Sam trying to look fierce
Frosty morning and Old Castle Lachlan
Oops! Too late


Over the next couple of days, we tried to learn as much as possible about Kaz and found the information pack to be invaluable. As already stated, we were thinking about buying a Duetto so had some questions we needed to be answered to see if it was still for us.

Was the bed big enough, how comfortable is it and is it easy to set up? – The bed is as wide as the van and just over 6-foot-long, so comparable with a king size. Yes, it is big enough. It was very comfortable and flat. Setting up took some time but that was just due to inexperience and isn’t difficult.

How is the head height? We are both about 5’ 10 / 11 depending on what shoes you have on and there is plenty of room above us.

How does it drive? Kaz was an old van and not the quickest but she was so easy to drive. It didn’t feel like you were driving a large vehicle and parking wasn’t an issue either.

What about the quality of the interior? Duetto’s are built by Autosleeper. A company with a long history of campervan conversions and renowned for quality. Considering how old Kas was, the interior was still in good shape and everything was still working.

Did it feel better or just the same as the VW camper we had tried before? For us, it was much better. Less crammed, a better bed and a clever layout.

Kaz’s charms had worked. We were now sure that we wanted a campervan and it had to be a Duetto.
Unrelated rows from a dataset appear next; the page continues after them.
compound; space group; case; functional; remark; result
K2SnUSe4; No. 10; -; ML-r2SCAN+rVV10; -; mean electron effective mass 6.9 m_e
RuU2O6; No. 150; -; ML-HSE06; -; estimated band gap 1.84 eV
a-ZnO-In2O3-MgO (19 mol% In2O3 and 8.3 mol% MgO, balance ZnO); -; -; ML-r2SCAN+rVV10; a learned potential made the glass; density 5.94 g/cm³
MgBi2S5; No. 63; -; ML-r2SCAN+U, with HSE06's ε∞; -; static dielectric constant 29.2
Sr2ZnRuO6; Fm-3m; -; ML-r2SCAN+U; -; estimated band gap 0.00 eV
NiO(100) (Fm-3m)/Th2N2Te(103) (I4/mmm) junction; -; -; ML-r2SCAN+rVV10; this method failed a lab check; work of separation 1.27 J/m²
Na2Cd2O5; No. 166; -; ML-r2SCAN; -; estimated band gap 0.73 eV
bcc Mo; -; dilute Co dopant; ML-r2SCAN; -; heat of solution from its element 0.89 eV
a-B2O3-SiO2 (37.4 mol% SiO2, balance B2O3); -; -; ML-r2SCAN+rVV10; a learned potential made the glass; formation energy -2.64 eV/atom
ScNi2 on InP(001); -; -; ML-r2SCAN; -; interface energy -0.32 J/m²
Si1−xGex (x = 0.5)–Si1−xGex (x = 0.40625) heterointerface, strained to Ge (110); -; -; ML-HSE06+SOC; this method failed a lab check; electron barrier from the first layer into the second -0.07 eV
Ba2Al2Si2O8Te (01-12); No. 148; -; ML-r2SCAN; -; ionization energy 4.82 eV
Be3SiSn2As4P2; No. 14; -; ML-r2SCAN; -; mean lattice thermal conductivity with one isotope of each element at 300 K by the Boltzmann equation in r2SCAN 23.1 W/(m K)
Li2CuPS4; No. 82; -; ML-PBEsol; -; shear modulus 19.7 GPa
NbFeTe6 (10-14); No. 160; -; ML-r2SCAN+D4; -; work function 4.76 eV
a-ZrO2 with a Hf3Lu overlayer; -; -; ML-r2SCAN; "a learned potential made the glass; this method failed a lab check"; effective work function 3.63 eV
BiGaTi2S6; P21/m; -; ML-HSE06; -; estimated band gap 1.23 eV
Na3LiBe2F8; No. 12; -; ML-r2SCAN; -; mean electron effective mass 0.65 m_e
ZnNi2SbPd2; No. 1; -; ML-HSE06; -; estimated band gap 0.00 eV
YGa in contact with AlN(10-10); -; -; ML-r2SCAN with HSE06 band edges; this method failed a lab check; electron barrier 2.43 eV
PbGeO3–BaSnO3 heterointerface, strained to LSAT (001); -; -; an ML model of a dielectric-dependent hybrid+SOC; this method failed a lab check; electron barrier from the first layer into the second 1.55 eV
Zr5PSb3; No. 193; -; ML-r2SCAN; -; phonon-limited resistivity at 300 K 87 μΩ cm
BaSb2SiS6; No. 1; -; ML-r2SCAN; -; static dielectric constant 18.7
CuAu(101) on LiNbO3(11−20) (lithium niobate type); -; -; ML-r2SCAN+rVV10 with HSE06 band edges; -; electron barrier 0.98 eV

# Output of a DFT surrogate for possibly hypothetical materials (not first-principles results)

* NbPd3 contact on ZnTe (001): ML-r²SCAN interface energy 0.7 J/m²
* ScNi2 on β-Ga2O3(001): ML-r²SCAN interface energy -2.0 J/m²
* RuZn3 contact on BeTe (110): ML-r²SCAN interface energy 0.9 J/m²
* Zn on AlGaSb2(110): ML-r²SCAN interface energy 0.6 J/m²
* MgIr2 contact on In2AsP (110): ML-r²SCAN interface energy 0.5 J/m²
* LaRu2 on diamond(111): ML-r²SCAN interface energy 2.8 J/m²
* V4As3 contact on SiGe (110): ML-r²SCAN interface energy 1.1 J/m²
* Zr3Ga2 contact on Ge (111): ML-r²SCAN interface energy -0.2 J/m²
* TaSi2 contact on BeTe (110): ML-r²SCAN interface energy 1.7 J/m²
* NbPd3 contact on InGaP2 (110): ML-r²SCAN interface energy 0.4 J/m²
* Fe3Si on Si(001), with segregated As: ML-r²SCAN interface energy 2.0 J/m²
* NbB2 contact on CdS (10-10): ML-r²SCAN interface energy 0.7 J/m²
Learned estimates of DFT results for materials that may not exist (not simulated directly).

When orthorhombic intermetallic WRh₃ in Pmmn is calculated with ML-r2SCAN, the resistivity times mean free path is 10.8 ×10⁻¹⁶ Ω m².
When monoclinic scandium carbide Sc₇C₅ in C2/m is calculated with ML-r2SCAN, the resistivity times mean free path is 43.1 ×10⁻¹⁶ Ω m².
When hexagonal ErN₂Al₃ in P6/mmm is calculated with ML-r2SCAN, the resistivity times mean free path is 20.2 ×10⁻¹⁶ Ω m².
We ran ML-r2SCAN on monoclinic intermetallic Sr₄Ca₃Zn₂ in C2/m and found that its resistivity times mean free path is 29.4 ×10⁻¹⁶ Ω m².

Here are some highlights of our trip: –

  • Old Castle Lachlan. As mention above, this turned out to be a great stop. The route from the car park, where we stayed overnight, has been upgraded with boardwalks. Making the journey across some marshland a lot easier. Yes, the castle is a ruin but it is a majestic ruin with a stunning Lochside backdrop.
  • We rejoined the B8000 for a short stretch before merging with the A886, which continues to hug the edge of Loch Fyne. We continued along the East shore until we reached the A83, which loops around the top of Loch Fyne and then follows the West shore. We finally reached Inveraray, Aileen favourite spot to stop for a coffee. We avoid the tourist expensive coffee and head for the Co-op. Lots of free parking and a Costa! Inveraray has a lot to see for such a small place. We would recommend a visit to Inveraray Jail – a 19th-century prison and courthouse. In use as a prison from 1820 to 1889, the building is now a living museum. Inveraray Bell Tower and climb the 176 steps to the top for amazing views. Don’t miss Inveraray Castle, you can spot it as you cross the bridge over the River Aray.  It is one of the earliest examples of Gothic Revival architecture. It has been the seat of the Dukes of Argyll, chiefs of Clan Campbell, since the 18th century. Wikipedia
  • Kaz never missed a beat as we continued our road trip. Leaving Inveraray, via the A83, we followed Loch Fyne’s west shore until we reached the A816. Our next overnight was pre-booked. So, no need to worry about finding that perfect spot, we just hoped that our pre-booked campsite would be ok.
  • Leachive Caravan Park and campsite is situated in the small fishing village of Tayvallich. The village is built around a picturesque natural harbour on the shore of Loch Sween. Tayvallich is blessed with spectacular scenery and a vibrant community. We were lucky to find a campsite that was still open, this late in the season and that had been our initial reason for heading to Leachive campsite. As it turned out, it was a good decision. The campsite was empty but the facilities were all open and the owner was a friendly gentleman who went out his way to help us. When we had informed him that Kaz’s heating wasn’t great, he took it upon himself to go and find a heater for us, as the temperature was meant to drop again that night. The heater was a long cylindrical type that looked more like a fluorescent lamp than a heater. Oh well, we might be waking up in the morning with a nice tan!
  • The tranquillity of Tayvallich is something that you look for on road trips and as this was our first road trip in a Duetto, our potential future mode of transport, it made it all the more special.

Our journey from camping to campervan was nearing an end. We were now determined to find that perfect Duetto and start a new chapter – we just had to find her first and that turned out to be a journey in itself.